Filter the entries below, keeping every line that has the word "first".
· · · · ·
Relaxed structures: Pt2Ni6GeSi3

In Pt2Ni6GeSi3, one Si atom in 6 (site 1 of 3) was replaced by Al, Ga or As. All runs used one cell of 24 atoms, in which the atoms and the lattice relaxed.

Al substituting for Si (site 1 of 3) in Pt2Ni6GeSi3 (Pm), 1 in 6, relaxed in PBEsol:
24
Lattice="5.2437 -3.7559 0.0365 -5.2437 -3.7559 -0.0365 -0.0451 3.7559 -7.2581" pbc="T T T"
Ni -1.804 1.878 -6.92
Ni -1.866 -1.878 -6.819
Si 1.273 -1.878 -6.423
Si 1.168 1.878 -6.432
Pt -0.237 -3.741 -5.887
Pt -0.237 -0.015 -5.887
Ni -2.903 -0.068 -5.198
Ni 2.341 0.068 -5.162
Si -1.63 -1.878 -4.517
Al 3.595 -1.878 -4.474
Ni -4.331 -1.878 -4.107
Ni 0.898 -1.878 -4.134
Pt -0.905 -3.707 -3.16
Pt -0.905 -0.049 -3.16
Ge 1.544 -3.728 -2.783
Ge 1.544 -0.028 -2.783
Ni -2.489 -1.878 -2.086
Ni 2.826 -1.878 -1.99
Ni 0.198 -5.634 -1.32
Ni 0.231 -1.878 -1.338
Si -1.212 -3.776 -0.822
Si 4.032 -3.736 -0.785
Ni -3.459 -3.756 -0.473
Ni 1.785 -3.756 -0.436

Ga substituting for Si (site 1 of 3) in Pt2Ni6GeSi3 (Pm), 1 in 6, relaxed in PBEsol:
24
Lattice="5.2916 -3.7453 0.0366 -5.2916 -3.7453 -0.0366 -0.0455 3.7453 -7.241" pbc="T T T"
Ni -1.834 1.873 -6.895
Ni -1.884 -1.873 -6.815
Si 1.282 -1.873 -6.421
Si 1.204 1.873 -6.399
Pt -0.225 -3.72 -5.898
Pt -0.225 -0.025 -5.898
Ni -2.931 -0.079 -5.161
Ni 2.361 0.079 -5.124
Si -1.604 -1.873 -4.524
Ga 3.619 -1.873 -4.473
Ni -4.4 -1.873 -4.099
Ni 0.9 -1.873 -4.126
Pt -0.904 -3.69 -3.147
Pt -0.904 -0.056 -3.147
Ge 1.539 -3.727 -2.766
Ge 1.539 -0.018 -2.766
Ni -2.511 -1.873 -2.086
Ni 2.845 -1.873 -2.008
Ni 0.199 -5.618 -1.31
Ni 0.233 -1.873 -1.315
Si -1.238 -3.76 -0.825
Si 4.053 -3.731 -0.788
Ni -3.476 -3.75 -0.469
Ni 1.816 -3.741 -0.432

As substituting for Si (site 1 of 3) in Pt2Ni6GeSi3 (Pm), 1 in 6, relaxed in PBEsol:
24
Lattice="5.9277 -3.558 -0.0326 -5.9277 -3.558 0.0326 0.0455 3.558 -6.9922" pbc="T T T"
Ni -2.119 -1.779 -6.554
Ni -2.074 1.779 -6.613
Si 1.645 -1.779 -6.104
Si 1.59 1.779 -6.112
Pt -0.057 -3.507 -5.918
Pt -0.057 -0.051 -5.918
Ni -3.271 -0.09 -4.712
Ni 2.657 0.09 -4.745
Si -1.532 -1.779 -4.453
As 4.255 -1.779 -4.459
Ni -5.104 -1.779 -3.964
Ni 0.913 -1.779 -3.978
Pt -0.867 -3.526 -3.026
Pt -0.867 -0.032 -3.026
Ge 1.568 -3.576 -2.59
Ge 1.568 0.018 -2.59
Ni -2.737 -1.779 -2.218
Ni 3.185 -1.779 -2.223
Ni 0.274 -5.337 -1.113
Ni 0.242 -1.779 -1.094
Si 4.402 -3.536 -0.873
Si -1.525 -3.58 -0.84
Ni -3.736 -3.56 -0.376
Ni 2.192 -3.556 -0.408
Relaxed surfaces of Mg2PN3 (Cmc21)

Miller indices refer to the conventional cell with roughly a = 9.7 Å, b = 5.6 Å, c = 4.7 Å. A slab's termination, or an adsorbate's site, needn't be the most stable one. Unless it was free, the lattice is the bulk crystal's, which may come from another functional.

A (100) slab (8 Mg, 12 N and 4 P atoms), relaxed in RPBE:
24
Lattice="4.816 0 0 0 5.7319 0 0 0 22.4507" pbc="T T F"
N 4.461 1.75 7.347
Mg 2.366 1.945 7.288
Mg 4.774 3.787 7.288
N 2.053 3.982 7.347
P 4.791 0.941 8.731
P 2.383 4.791 8.731
N 1.674 0.623 8.756
N 4.082 5.109 8.756
N 4.448 1.736 10.135
N 2.04 3.996 10.135
Mg 2.299 1.908 10.382
Mg 4.707 3.824 10.382
Mg 4.707 0.958 12.069
Mg 2.299 4.774 12.069
N 2.04 1.13 12.316
N 4.448 4.602 12.316
P 2.383 1.925 13.72
N 4.082 2.243 13.695
N 1.674 3.489 13.695
P 4.791 3.807 13.72
N 2.053 1.116 15.104
N 4.461 4.616 15.104
Mg 4.774 0.921 15.162
Mg 2.366 4.811 15.162

A (100) slab with H added as an adsorbate (1 H, 16 Mg, 24 N and 8 P atoms, net moment 1 μB), relaxed in RPBE with the first 24 atoms held:
49
Lattice="4.816 5.7319 0 -4.816 5.7319 0 0 0 22.4507" pbc="T T F"
Mg -0.042 3.787 6.038
Mg -2.45 7.677 6.038
Mg 2.366 7.677 6.038
Mg -0.042 9.519 6.038
N -0.355 1.75 6.097
N -2.763 3.982 6.097
N 2.053 3.982 6.097
N -0.355 7.482 6.097
P -0.025 0.941 7.481
P -2.433 4.791 7.481
P 2.383 4.791 7.481
N -0.734 5.109 7.506
N 4.082 5.109 7.506
N -3.142 6.355 7.506
N 1.674 6.355 7.506
P -0.025 6.673 7.481
N -0.368 1.736 8.885
N -2.776 3.996 8.885
N 2.04 3.996 8.885
N -0.368 7.468 8.885
Mg -0.109 3.824 9.132
Mg -2.517 7.64 9.132
Mg 2.299 7.64 9.132
Mg -0.109 9.556 9.132
Mg -0.117 0.933 10.814
Mg -2.467 4.771 10.818
Mg 2.259 4.785 10.849
Mg -0.108 6.718 10.838
N -0.32 4.638 11.023
N 2.028 6.86 11.029
N -2.787 6.868 11.14
N -0.408 10.303 11.061
N -0.723 2.284 12.351
P 2.417 7.659 12.404
N 1.672 9.191 12.381
N 1.666 3.561 12.522
P -0.071 3.865 12.458
P -2.458 7.756 12.466
P -0.004 9.547 12.463
N -0.758 7.976 12.556
N -0.562 4.675 13.769
N 2.216 6.806 13.798
N -0.175 10.397 13.84
Mg -2.659 4.81 13.943
N -2.945 6.938 13.887
Mg -0.324 0.992 13.952
Mg 0.149 6.586 13.97
Mg 2.506 4.685 14.238
H -2.668 7.541 14.683

A (100) slab (16 Mg, 24 N and 8 P atoms), relaxed in RPBE with the first 24 atoms held:
48
Lattice="4.816 5.7319 0 -4.816 5.7319 0 0 0 22.4507" pbc="T T F"
Mg -0.042 3.787 6.038
Mg -2.45 7.677 6.038
Mg 2.366 7.677 6.038
Mg -0.042 9.519 6.038
N -0.355 1.75 6.097
N -2.763 3.982 6.097
N 2.053 3.982 6.097
N -0.355 7.482 6.097
P -0.025 0.941 7.481
P -2.433 4.791 7.481
P 2.383 4.791 7.481
N -0.734 5.109 7.506
N 4.082 5.109 7.506
N -3.142 6.355 7.506
N 1.674 6.355 7.506
P -0.025 6.673 7.481
N -0.368 1.736 8.885
N -2.776 3.996 8.885
N 2.04 3.996 8.885
N -0.368 7.468 8.885
Mg -0.109 3.824 9.132
Mg -2.517 7.64 9.132
Mg 2.299 7.64 9.132
Mg -0.109 9.556 9.132
Mg -0.104 0.955 10.819
Mg -2.512 4.775 10.821
Mg 2.295 4.774 10.82
Mg -0.114 6.693 10.819
N -0.364 4.604 11.064
N -2.771 6.864 11.068
N 2.035 6.861 11.065
N -0.371 10.332 11.07
N -0.732 2.245 12.436
N 1.674 3.494 12.448
N 1.674 9.217 12.444
P -0.027 3.81 12.469
P -2.438 7.657 12.476
P 2.388 7.656 12.465
N -0.735 7.972 12.454
P -0.024 9.535 12.471
Mg -0.057 0.928 13.913
N -0.369 4.617 13.851
Mg -2.467 4.815 13.917
Mg 2.386 4.805 13.91
Mg -0.025 6.646 13.907
N 2.07 6.841 13.851
N -2.781 6.852 13.854
N -0.343 10.346 13.857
· · · · ·
▶ **Output of the task**
A (100) slab with H added as an adsorbate (1 H, 16 Mg, 24 N and 8 P atoms, net moment 1 μB), relaxed in RPBE with the first 24 atoms held:
A (100) slab (16 Mg, 24 N and 8 P atoms), relaxed in RPBE with the first 24 atoms held:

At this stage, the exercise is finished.